The condition of the surface of the active layer was investigated with AFM before and after solvent annealing. The AFM micrographs (Fig. 12) show a largely featureless bulk heterojunction film prior to any solvent annealing treatment. Sub-micrometre sized peaks are visible after treatment with the 30% chloroform fraction solvent annealing mixture, and after treatment with the 50% chloroform fraction mixture troughs are apparent of the same size and density of the peaks seen in the 30% case. As such, the AFM images indicate that annealing with a solvent mixture of 30% chloroform/70% methanol causes aggregate formation in the active film. At higher chloroform concentrations, these aggregates are washed away to create pinholes which are responsible for the increased charge recombination, resulting in a lower JSC. To support this hypothesis further, XPS was performed on films pre- and post solvent annealing.
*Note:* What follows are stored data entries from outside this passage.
Relaxed structures: SrLiSn

Biaxial strain was applied to SrLiSn in the (0001) plane. Positive strain is tensile. The atoms and the rest of the lattice relaxed, so that the only stress is the imposed one.

SrLiSn (P63/mmc), +0.5% biaxial strain in the (0001) plane, relaxed in PBEsol (GPAW):
{"group": "P6_3/mmc", "cell": {"a": 5.089, "c": 14.766}, "sites": [["Li", "4f", "1/3", "2/3", 0.121], ["Sn", "4f", "1/3", "2/3", 0.6371], ["Sr", "2a", 0, 0, 0], ["Sr", "2b", 0, 0, 0.25]]}

SrLiSn (P63/mmc), +1% biaxial strain in the (0001) plane, relaxed in PBEsol (GPAW):
{"group": "P6_3/mmc", "cell": {"a": 5.114, "c": 14.727}, "sites": [["Li", "4f", "1/3", "2/3", 0.1207], ["Sn", "4f", "1/3", "2/3", 0.6372], ["Sr", "2a", 0, 0, 0], ["Sr", "2b", 0, 0, 0.25]]}

SrLiSn (P63/mmc), +1.5% biaxial strain in the (0001) plane, relaxed in PBEsol (GPAW):
{"group": "P6_3/mmc", "cell": {"a": 5.139, "c": 14.69}, "sites": [["Li", "4f", "1/3", "2/3", 0.1204], ["Sn", "4f", "1/3", "2/3", 0.6372], ["Sr", "2a", 0, 0, 0], ["Sr", "2b", 0, 0, 0.25]]}

SrLiSn (P63/mmc), +1.5% biaxial strain in the (0001) plane, other dimensions held, relaxed in PBEsol (GPAW):
{"group": "P6_3/mmc", "cell": {"a": 5.139, "c": 14.807}, "sites": [["Li", "4f", "1/3", "2/3", 0.1212], ["Sn", "4f", "1/3", "2/3", 0.6375], ["Sr", "2a", 0, 0, 0], ["Sr", "2b", 0, 0, 0.25]]}

Relaxed structures: NaBiS2

One point defect at a time was put into NaBiS2: Na vacancy; S-on-Bi antisite. The perfect cell has 28 atoms. Its lattice was held, and the atoms relaxed.

A neutral Na vacancy in NaBiS2 (R-3m), 28-atom cell, spin-polarized, relaxed in PBE (VASP):
{"group": "R-3", "cell": {"a": 10.764, "c": 20.44}, "sites": [["Bi", "3b", 0, 0, 0.5], ["Bi", "18f", 0.0424, 0.8049, 0.1662], ["Na", "18f", 0.0497, 0.8085, 0.6665], ["S", "6c", 0, 0, 0.2443], ["S", "18f", 0.0509, 0.812, 0.421], ["S", "18f", 0.0536, 0.8034, 0.9119]]}

A neutral S-on-Bi antisite in NaBiS2 (R-3m), 28-atom cell, spin-polarized, relaxed in PBE (VASP):
28
Lattice="6.1028 -1.1745 -6.8132 2.0343 -5.8724 6.8132 -4.0686 -4.698 -6.8132" pbc="T T T"
S 2.004 -5.913 -8.41
Bi 4.07 -4.695 -6.82
Bi 1.892 -8.232 -6.661
Bi 0.067 -4.523 -6.699
S 1.921 -10.549 -5.151
S 3.998 -7.111 -5.17
S -0.025 -7.051 -5.147
S 6.114 -3.692 -5.127
S 2.036 -3.515 -5.126
S -1.84 -3.381 -5.091
Na 0.094 -9.331 -3.456
Na -2.163 -5.682 -3.536
Na 4.267 -2.368 -3.526
Na 3.996 -9.476 -3.438
Na 5.97 -5.954 -3.396
Na 2.041 -5.864 -3.347
Na -0.01 -2.321 -3.312
S 5.917 -8.338 -1.668
S 1.995 -8.22 -1.564
S -0.04 -4.692 -1.604
S 4.066 -4.715 -1.612
S -1.972 -8.614 -1.527
S 1.747 -0.867 -1.505
S -1.77 -10.396 -0.535
Bi 4.216 -7.009 -0.045
Bi 0.033 -7.069 0.139
Bi 1.881 -3.577 0.136
S 1.949 -5.817 1.629

Relaxed point defects in Sc2SnS (R-3m)

Each is one defect in a periodic cell, named by the atoms that it adds and removes. Nearby atoms may have rearranged, and its site needn't be the most stable one. Unless it was free, the lattice is the bulk crystal's, which may come from another functional.

One S vacancy (S11Sc24Sn12), relaxed in r2SCAN+rVV10:
47
Lattice="-7.2014 2.0789 -7.3244 -1.8003 -7.276 -7.3244 9.0017 -19.7491 14.6488" pbc="T T T"
S -7.209 -6.223 -10.987
Sc -5.401 -5.202 -9.495
Sc -7.206 -2.077 -9.495
Sn -3.642 -10.462 -7.312
Sn -5.48 -7.278 -7.312
Sn -1.813 -7.283 -7.324
Sc -1.796 -9.357 -5.154
Sc -3.6 -6.232 -5.154
Sc -5.384 -3.108 -5.173
Sc -3.611 -12.513 -5.125
S -1.808 -17.658 -3.662
S -1.8 -11.451 -3.701
S -3.594 -8.312 -3.688
S -1.793 -5.211 -3.662
S -3.601 -2.079 -3.662
Sc -1.859 -13.546 -2.252
Sc -0.009 -16.628 -2.248
Sc -0.018 -10.408 -2.219
Sc -1.825 -7.29 -2.159
Sc -3.621 -4.166 -2.219
Sc -1.818 -1.05 -2.151
Sn 0.074 -18.667 0.007
Sn 1.716 -15.576 0.001
Sn -0.074 -12.516 -0.007
Sn -1.829 -9.436 0.001
Sn 0.012 -6.23 -0.001
Sc 1.825 -23.893 2.159
Sc 3.603 -20.779 2.248
Sc 0.009 -14.555 2.248
Sc 1.78 -11.445 2.192
Sc -0.04 -8.304 2.199
Sc 1.859 -17.637 2.252
S 1.786 -7.267 3.624
S 3.594 -22.871 3.688
S 1.8 -19.732 3.701
S 1.808 -13.525 3.662
Sc 5.421 -21.816 5.132
Sc 3.611 -18.67 5.125
Sc 1.84 -15.603 5.125
Sc 3.599 -12.482 5.077
Sn 5.48 -23.904 7.312
Sn 3.642 -20.721 7.312
Sn 5.485 -17.686 7.323
Sn 3.63 -14.471 7.323
Sc 7.219 -22.854 9.543
Sc 5.422 -19.741 9.543
S 7.216 -18.719 11.025

Relaxed structures: C2/m TaAs2(20-1) on I4/mmm In(110)

2 cells of TaAs2(20-1) on 4 of In(110), with [010] along [1-11]; the film is strained by −1.9% and −2.8% in the plane and +1.2% along its normal. The learned potential PET-MAD placed the film on the substrate, for up to three pairs of terminations. DFT then relaxed up to 6 Å on each side of the interface, with the rest of the substrate held and the rest of the film rigid, and the same atoms of each slab alone.

The interface (24 As, 20 In and 12 Ta atoms), relaxed in r2SCAN+rVV10:
56
Lattice="3.3226 0 0 -0.1242 13.2896 0 0 0 38.4" pbc="T T F"
In 0.001 -0.001 7.411
In -0.03 3.321 7.411
In -0.061 6.643 7.411
In -0.092 9.966 7.411
In 1.647 1.656 9.747
In 1.616 4.978 9.747
In 1.585 8.301 9.747
In 1.554 11.623 9.747
In 0 0 12.081
In -0.031 3.322 12.081
In -0.062 6.645 12.081
In -0.093 9.967 12.081
In 1.521 8.313 14.339
In 1.692 1.649 14.35
In 1.977 4.979 14.424
In 1.28 11.626 14.403
In 0.181 3.229 16.586
In 3.105 9.873 16.577
In 0.657 6.516 16.686
In 2.617 13.161 16.672
As 0.883 1.726 18.83
As 2.493 8.365 18.831
As 2.508 4.563 18.896
As 0.789 11.209 18.889
Ta 0.846 6.457 19.66
Ta 2.432 13.104 19.653
Ta 2.544 2.566 20.767
Ta 0.819 9.212 20.764
As 0.871 4.482 21.355
As 2.472 11.129 21.351
As 0.892 0.616 21.595
As 2.5 7.263 21.597
As 2.551 2.309 23.484
As 0.827 8.954 23.483
As 0.856 5.102 23.696
As 2.455 11.747 23.696
Ta 0.904 0.374 24.32
Ta 2.504 7.018 24.32
Ta 0.88 3.122 25.438
Ta 2.479 9.767 25.438
As 2.53 5.035 26.062
As 0.807 11.68 26.062
As 2.558 1.201 26.287
As 0.835 7.846 26.287
As 0.885 2.871 28.135
As 2.484 9.516 28.135
As 2.508 5.67 28.375
As 0.785 12.314 28.375
Ta 2.563 0.934 29.009
Ta 0.84 7.579 29.009
Ta 2.534 3.693 30.071
Ta 0.811 10.338 30.071
As 0.873 5.567 30.795
As 2.472 12.212 30.795
As 0.891 1.812 31
As 2.491 8.457 31

The strained slab of C2/m TaAs2(20-1) alone (24 As and 12 Ta atoms), relaxed in r2SCAN+rVV10:
36
Lattice="3.3226 0 0 -0.1242 13.2896 0 0 0 25.6" pbc="T T F"
As 0.891 1.766 6.69
As 2.51 4.587 6.741
As 2.49 8.411 6.69
As 0.787 11.232 6.741
Ta 0.842 6.474 7.571
Ta 2.441 13.119 7.571
Ta 2.546 2.578 8.674
Ta 0.822 9.223 8.674
As 0.873 4.505 9.252
As 2.472 11.15 9.252
As 0.897 0.643 9.512
As 2.496 7.287 9.512
As 2.554 2.313 11.392
As 0.831 8.957 11.392
As 0.859 5.109 11.614
As 2.458 11.754 11.614
Ta 0.908 0.381 12.239
Ta 2.507 7.025 12.239
Ta 0.883 3.129 13.356
Ta 2.482 9.774 13.356
As 2.533 5.042 13.98
As 0.81 11.687 13.98
As 2.561 1.208 14.205
As 0.838 7.853 14.205
As 0.888 2.878 16.053
As 2.487 9.523 16.053
As 2.511 5.676 16.293
As 0.788 12.321 16.293
Ta 2.566 0.941 16.927
Ta 0.843 7.586 16.927
Ta 2.537 3.7 17.989
Ta 0.814 10.345 17.989
As 0.876 5.574 18.713
As 2.475 12.219 18.713
As 0.895 1.819 18.918
As 2.494 8.463 18.918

XPS measurements of the active film (Fig. 13A) reveal that, as chloroform increased in the solvent annealing mixture, the observed carbon content decreased but sulphur and oxygen content increased. Peak fitting to the S 2p region scan (Fig. 13B) reveals more specific information concerning the nature of the change in sulphur signal. The not treated film has no signal indicative of PSS bonding environments; rather, the spectra is made up of contributions from thiophene species (namely the P3HT and PEDOT, with the latter likely the primary source for the doped thiophene signature). On application of the solvent annealing treatment, the thiophene contribution drops, while a PSS contribution appears at higher binding energies. Methanol is a known PSS solvent25 and, as it is being used in the solvent annealing mixture, it is possible that the PSS is being brought to the surface of the active layer during this process.
Fig. 13 XPS compositional analysis of solvent annealed active layer. (A) Comparison of species present on surface of active film. (B) Bonding environment on surface of active film. |
The device stack used for device fabrication applies an electron transport layer (ETL) after the solvent treatment step and any hole transport layer (HTL)–ETL interfaces formed would prevent charge extraction through the top electrode.
To further elucidate the effect of solvent annealing on the active layer surface structure, XPS measurements were repeated with bulk heterojunction films being printed on an aluminium film, rather than a PEDOT:PSS film. As neither chloroform nor methanol are solvents for aluminium any increase in the XPS aluminium signal on the active film surface at high chloroform fractions would be a signature that pinholes are forming in the active film surface. The XPS data in Fig. 14 reveals that, indeed, a greater degree of aluminium is present on the sample surface after treatment with a solvent mixture of 50% chloroform/50% methanol then either the solvent mixture of 30% chloroform/70% methanol or not treated cases, consistent with pinhole formation. Thus it would appear that it is the formation of pinholes in the active film surface, possibly with enhanced PSS diffusion to the surface, which provides a pathway for the observed increase in charge recombination (resulting in a decrease in JSC and therefore PCE) at chloroform fraction >30%.